● Work order
According to the court opinion on the appointment of a receiver, in what month and year did the amended pleading say the stockholders held the regular meeting at which they resolved to wind up the corporation's business?

● Exercise passage
___

20 Mont. 284 | Mont. | 1897
The principal question presented by this record is as to whether the District Court had jurisdiction to appoint a receiver in the case of J. D. Thomas et al. against the Thornton-Thomas Mercantile Company, under the circumstances disclosed.
It is not disputed that the District Court appointed the receiver without notice to the corporation. Counsel contend that no notice was required by law.
Section 951, Code of Civil Procedure 1895, is as follows: ‘ ‘Notice of an application for the appointment of a receiver, in an action, before judgment therein, must be given to the adverse party, unless he has failed to appear in the action and the time limited for his appearance has expired; or unless it shall appear to the court that there is immediate danger that the property or fund will be removed beyond the jurisdiction of the court, or lost, materially injured, destroyed or unlawfully disposed of. The word ‘property,’ used in this chapter, includes the rents, profits or other income, and the increase of real or personal property. ’ ’
It cannot be contended that the original complaint filed in the District Court in said cause stated an/ facts that would constitute a cause of action. It was virtually a blank paper. But counsel who defend the action of the District Court contend that the amended complaint does state a cause of action, and, further, that it takes effect, not from the filing thereof, but from the time of the filing of the original complaint, and consequently supports the action of the court in all respects. But what does the amended complaint allege that is not contained in the original that would supersede the necessity of giving notice of the application for the appointment of a receiver? In addition to the averments in the original complaint, the amended pleading charges that the stockholders of the defendant corporation, at their regular meeting, in August, 1896, determined and directed, by proper resolution, to wind up the corporation’s business, because it was losing money, but that the officers in charge refused to wind up the business in accordance with said resolution, and were wrong.

___

● Study material
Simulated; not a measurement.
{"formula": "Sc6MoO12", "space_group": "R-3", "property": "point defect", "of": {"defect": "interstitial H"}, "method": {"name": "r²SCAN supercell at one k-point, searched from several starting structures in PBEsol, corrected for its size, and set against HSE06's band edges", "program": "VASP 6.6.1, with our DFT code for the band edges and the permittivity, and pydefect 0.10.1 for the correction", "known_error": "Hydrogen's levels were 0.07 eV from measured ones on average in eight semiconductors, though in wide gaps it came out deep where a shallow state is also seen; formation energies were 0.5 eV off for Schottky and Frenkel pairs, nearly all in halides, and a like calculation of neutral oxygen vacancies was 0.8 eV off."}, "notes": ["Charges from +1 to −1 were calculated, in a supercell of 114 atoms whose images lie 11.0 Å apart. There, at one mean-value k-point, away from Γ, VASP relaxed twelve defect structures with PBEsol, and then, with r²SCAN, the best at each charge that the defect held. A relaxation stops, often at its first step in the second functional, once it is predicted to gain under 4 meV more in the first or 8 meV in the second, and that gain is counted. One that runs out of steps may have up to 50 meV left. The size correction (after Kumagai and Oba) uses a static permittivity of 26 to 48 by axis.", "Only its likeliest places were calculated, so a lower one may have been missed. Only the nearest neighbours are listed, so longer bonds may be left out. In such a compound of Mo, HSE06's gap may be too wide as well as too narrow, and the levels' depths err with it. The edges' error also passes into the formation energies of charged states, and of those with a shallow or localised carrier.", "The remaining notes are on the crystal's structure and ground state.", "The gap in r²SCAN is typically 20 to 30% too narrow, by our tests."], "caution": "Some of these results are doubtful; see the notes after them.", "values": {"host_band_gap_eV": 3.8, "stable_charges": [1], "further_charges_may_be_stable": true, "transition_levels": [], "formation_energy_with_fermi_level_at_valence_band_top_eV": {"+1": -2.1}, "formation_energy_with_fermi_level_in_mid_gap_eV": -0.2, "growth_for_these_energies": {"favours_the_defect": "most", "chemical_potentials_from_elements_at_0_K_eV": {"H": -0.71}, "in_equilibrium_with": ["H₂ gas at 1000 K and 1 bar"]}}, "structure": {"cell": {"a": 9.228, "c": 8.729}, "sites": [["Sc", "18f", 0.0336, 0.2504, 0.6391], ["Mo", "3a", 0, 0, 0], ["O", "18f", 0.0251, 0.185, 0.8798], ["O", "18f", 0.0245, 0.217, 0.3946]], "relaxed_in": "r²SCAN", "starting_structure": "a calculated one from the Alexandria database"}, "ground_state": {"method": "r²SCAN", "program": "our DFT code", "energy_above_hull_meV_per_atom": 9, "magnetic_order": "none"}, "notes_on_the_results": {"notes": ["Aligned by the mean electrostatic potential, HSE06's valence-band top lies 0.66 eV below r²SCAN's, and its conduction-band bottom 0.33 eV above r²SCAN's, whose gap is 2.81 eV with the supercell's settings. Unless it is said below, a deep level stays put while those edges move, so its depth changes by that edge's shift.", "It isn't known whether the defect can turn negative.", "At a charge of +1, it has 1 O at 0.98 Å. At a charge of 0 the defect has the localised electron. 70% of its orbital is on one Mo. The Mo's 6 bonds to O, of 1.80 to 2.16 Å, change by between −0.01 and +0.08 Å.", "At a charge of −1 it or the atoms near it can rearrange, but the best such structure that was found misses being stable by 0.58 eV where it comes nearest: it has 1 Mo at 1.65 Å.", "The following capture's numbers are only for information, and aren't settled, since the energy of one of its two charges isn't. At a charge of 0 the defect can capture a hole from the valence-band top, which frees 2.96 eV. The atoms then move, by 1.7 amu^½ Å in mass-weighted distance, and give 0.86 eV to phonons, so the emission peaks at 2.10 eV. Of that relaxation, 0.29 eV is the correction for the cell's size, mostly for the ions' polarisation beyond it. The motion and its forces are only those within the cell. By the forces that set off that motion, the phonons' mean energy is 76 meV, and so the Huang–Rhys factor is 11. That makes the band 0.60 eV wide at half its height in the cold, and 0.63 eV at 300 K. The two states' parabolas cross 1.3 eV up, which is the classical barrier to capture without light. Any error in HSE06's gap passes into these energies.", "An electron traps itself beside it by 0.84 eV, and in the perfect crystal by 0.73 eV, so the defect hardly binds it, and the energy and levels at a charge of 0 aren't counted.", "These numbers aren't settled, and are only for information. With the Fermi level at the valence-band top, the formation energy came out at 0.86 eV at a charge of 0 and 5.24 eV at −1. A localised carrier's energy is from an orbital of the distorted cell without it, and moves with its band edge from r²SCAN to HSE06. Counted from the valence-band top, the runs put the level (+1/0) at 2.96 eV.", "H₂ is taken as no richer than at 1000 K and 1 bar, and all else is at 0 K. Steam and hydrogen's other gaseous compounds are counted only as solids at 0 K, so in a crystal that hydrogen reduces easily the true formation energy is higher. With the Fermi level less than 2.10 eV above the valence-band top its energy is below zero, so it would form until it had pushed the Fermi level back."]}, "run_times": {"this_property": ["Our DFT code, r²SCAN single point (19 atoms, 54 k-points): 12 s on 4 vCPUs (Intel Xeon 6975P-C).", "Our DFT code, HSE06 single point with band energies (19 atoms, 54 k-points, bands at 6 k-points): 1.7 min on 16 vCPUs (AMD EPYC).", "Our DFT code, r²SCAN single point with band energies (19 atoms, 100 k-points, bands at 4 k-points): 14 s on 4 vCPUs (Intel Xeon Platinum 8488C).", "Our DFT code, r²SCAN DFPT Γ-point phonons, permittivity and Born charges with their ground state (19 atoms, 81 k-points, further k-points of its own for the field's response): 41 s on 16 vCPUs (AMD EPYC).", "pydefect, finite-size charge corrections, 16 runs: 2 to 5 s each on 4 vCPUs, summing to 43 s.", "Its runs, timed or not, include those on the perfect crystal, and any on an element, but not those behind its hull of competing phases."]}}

___

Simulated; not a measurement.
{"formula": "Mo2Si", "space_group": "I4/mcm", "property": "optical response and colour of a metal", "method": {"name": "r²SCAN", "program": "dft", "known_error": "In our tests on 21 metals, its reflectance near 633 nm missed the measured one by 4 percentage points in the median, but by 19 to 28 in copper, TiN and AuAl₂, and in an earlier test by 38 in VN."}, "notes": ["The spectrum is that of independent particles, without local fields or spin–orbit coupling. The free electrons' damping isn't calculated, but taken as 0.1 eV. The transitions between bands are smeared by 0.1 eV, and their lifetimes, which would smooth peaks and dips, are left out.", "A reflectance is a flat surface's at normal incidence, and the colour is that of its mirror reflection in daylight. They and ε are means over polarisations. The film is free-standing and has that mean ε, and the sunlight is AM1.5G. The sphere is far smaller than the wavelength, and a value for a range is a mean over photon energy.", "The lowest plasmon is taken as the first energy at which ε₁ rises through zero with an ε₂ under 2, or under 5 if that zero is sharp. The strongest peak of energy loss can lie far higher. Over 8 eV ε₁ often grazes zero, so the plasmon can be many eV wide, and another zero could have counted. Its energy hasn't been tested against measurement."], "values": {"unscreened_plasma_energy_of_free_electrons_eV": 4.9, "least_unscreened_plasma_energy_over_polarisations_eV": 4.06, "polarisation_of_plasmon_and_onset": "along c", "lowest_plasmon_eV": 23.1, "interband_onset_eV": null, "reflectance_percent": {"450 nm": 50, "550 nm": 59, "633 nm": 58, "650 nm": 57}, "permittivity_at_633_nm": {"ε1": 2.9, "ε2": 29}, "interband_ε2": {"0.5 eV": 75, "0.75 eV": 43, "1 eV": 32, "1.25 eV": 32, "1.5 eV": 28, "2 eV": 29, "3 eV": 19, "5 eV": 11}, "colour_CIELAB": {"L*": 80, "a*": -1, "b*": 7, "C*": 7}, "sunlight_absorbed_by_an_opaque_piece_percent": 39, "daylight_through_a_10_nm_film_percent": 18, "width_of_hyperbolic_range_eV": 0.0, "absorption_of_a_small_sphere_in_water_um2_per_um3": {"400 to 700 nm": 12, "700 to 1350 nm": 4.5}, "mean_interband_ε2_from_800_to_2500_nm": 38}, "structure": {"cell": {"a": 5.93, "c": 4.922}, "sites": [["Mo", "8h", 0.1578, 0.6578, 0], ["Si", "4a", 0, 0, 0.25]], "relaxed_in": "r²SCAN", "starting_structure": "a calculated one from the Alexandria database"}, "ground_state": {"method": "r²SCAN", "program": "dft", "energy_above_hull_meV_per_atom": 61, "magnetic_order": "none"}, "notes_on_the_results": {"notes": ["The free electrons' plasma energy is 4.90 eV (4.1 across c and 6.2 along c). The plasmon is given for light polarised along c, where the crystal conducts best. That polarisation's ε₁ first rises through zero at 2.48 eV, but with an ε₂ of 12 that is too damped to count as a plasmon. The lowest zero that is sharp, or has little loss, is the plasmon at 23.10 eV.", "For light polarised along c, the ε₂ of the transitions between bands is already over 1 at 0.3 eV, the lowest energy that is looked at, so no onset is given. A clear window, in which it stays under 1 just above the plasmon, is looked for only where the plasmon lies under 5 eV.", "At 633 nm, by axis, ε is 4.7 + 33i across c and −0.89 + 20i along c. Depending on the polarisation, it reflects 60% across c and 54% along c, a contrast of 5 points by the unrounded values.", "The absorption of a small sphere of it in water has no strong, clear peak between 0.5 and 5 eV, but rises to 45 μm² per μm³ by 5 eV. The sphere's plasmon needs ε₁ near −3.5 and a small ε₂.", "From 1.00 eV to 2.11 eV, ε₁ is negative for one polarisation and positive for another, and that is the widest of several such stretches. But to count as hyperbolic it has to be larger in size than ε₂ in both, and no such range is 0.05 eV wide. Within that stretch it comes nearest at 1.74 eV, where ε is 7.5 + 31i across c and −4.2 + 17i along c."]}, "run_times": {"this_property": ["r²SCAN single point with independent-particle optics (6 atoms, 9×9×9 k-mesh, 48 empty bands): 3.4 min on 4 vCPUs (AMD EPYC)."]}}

___

● Problem solution
August, 1896